When submitting a pattern to a print or online magazine, or even when submitting classes, I’m often required to give a pattern or class a difficulty rating. But how helpful are these ratings, really? What constitutes a “beginner” pattern? I think we can all agree that a knit and purl stitch, casting on and binding off, and knowing how to increase and decrease are beginner concepts. You can’t really make anything other than a scarf without knowing how to increase and decrease. But what about a m1. What about (k1, yo, k1) into the same stitch? It’s AN increase, but it seems to be more in the realm of intermediate. The distinctions between these rankings (even when you use a non-standard system and give it a breakdown like knitty does) are still pretty subjective.
In psychological fields, there’s a phenomenon known as the Dunning-Kruger Effect. It basically boils down to people not knowing how much they don’t know. A beginning knitter who feels confident with a few increases and decreases probably doesn’t even realize things like tubular cast-ons, short rows, entrelac, and brioche EXIST to know that they don’t know them. So a beginning knitter might even be able to knit a sweater and count themselves an expert.

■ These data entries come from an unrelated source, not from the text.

Cl adatom on Mo(110) precovered with 5.3 O atoms per nm², 1.12 nm² cell by rev-vdW-DF2 => total net Bader charge summed over the adsorbate atoms -0.55 e, adsorption-induced work function shift Δφ 0.05 eV, upper end of the adsorbate's harmonic vibrational spectrum 242 cm^-1
cyclo-[C(C(CH)(CH3))CHCHC(CH3)(O)CHCH] on Ru(10-11) by rev-vdW-DF2 => total net Bader charge summed over the adsorbate atoms -1.28 e, work-function difference between the surface with and without the adsorbate, one adsorbate per 1.59 nm² -0.87 eV, upper end of the adsorbate's harmonic vibrational spectrum 3034 cm^-1
RhO(hfac) adsorbed on Rh(211), hfac: hexafluoroacetylacetonate by rev-vdW-DF2 => total net Bader charge summed over the adsorbate atoms -1.36 e, work-function difference between the surface with and without the adsorbate, one adsorbate per 1.78 nm² 0.47 eV, upper end of the adsorbate's harmonic vibrational spectrum 3028 cm^-1
CH3 adsorbed on α-cristobalite SiO2(101) with 2.4 –OSi(CH3)3 and 2.4 –OH per nm², coverage 0.61 per nm², intact by r²SCAN+rVV10 (remark: distant slab atoms move, so it may depend on the cell's size; one of several forms of this termination; at best metastable, as a reacted form is lower in r2SCAN+rVV10) => q_ads (Bader, net) 0.03 e, vacuum-level change caused by the adsorbate -0.04 eV, magnitude of the net Hirshfeld spin moment on the adsorbate 0.90 μB
CCN adsorbed on Ir(211) by rev-vdW-DF2 => total net Bader charge summed over the adsorbate atoms -0.65 e, work-function difference between the surface with and without the adsorbate, one adsorbate per 1.09 nm² 0.07 eV, upper end of the adsorbate's harmonic vibrational spectrum 1850 cm^-1
adsorbed Ti(CH3CH(CH3)O)(NH2) on the nitrogen/titanium-terminated (100) surface of TiN by rev-vdW-DF2 => total net Bader charge summed over the adsorbate atoms -0.06 e, work-function difference between the surface with and without the adsorbate, one adsorbate per 1.07 nm² -0.36 eV, upper end of the adsorbate's harmonic vibrational spectrum 3437 cm^-1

But a more accomplished knitter with more experience of what is possible might count themselves as Intermediate since they haven’t tackled a steeked, stranded, handspun opus yet.
Granted, this is not an in-depth exploration of the Dunning-Kruger Effect. That’s not what this is about. But when considering the under-defined difficulty ratings in this light it makes them much less useful. In an attempt to let you make your own decisions I’ve been including Techniques Used in my pattern descriptions.
My hope was that this will allow makers to assess their own skills and comfort levels. If you are looking for an easy going project and not a challenge, and you know how to do all the things in the techniques used section, you should be good. And if you know how to do most of those things, and you’d like to learn a new skill, then you still might go for it.
I’m wondering if this is really enough though. Maybe I need a highlighted area that includes techniques used as well as links to tutorials. What do you think? What information is most relevant to you in regard to difficulty ranking?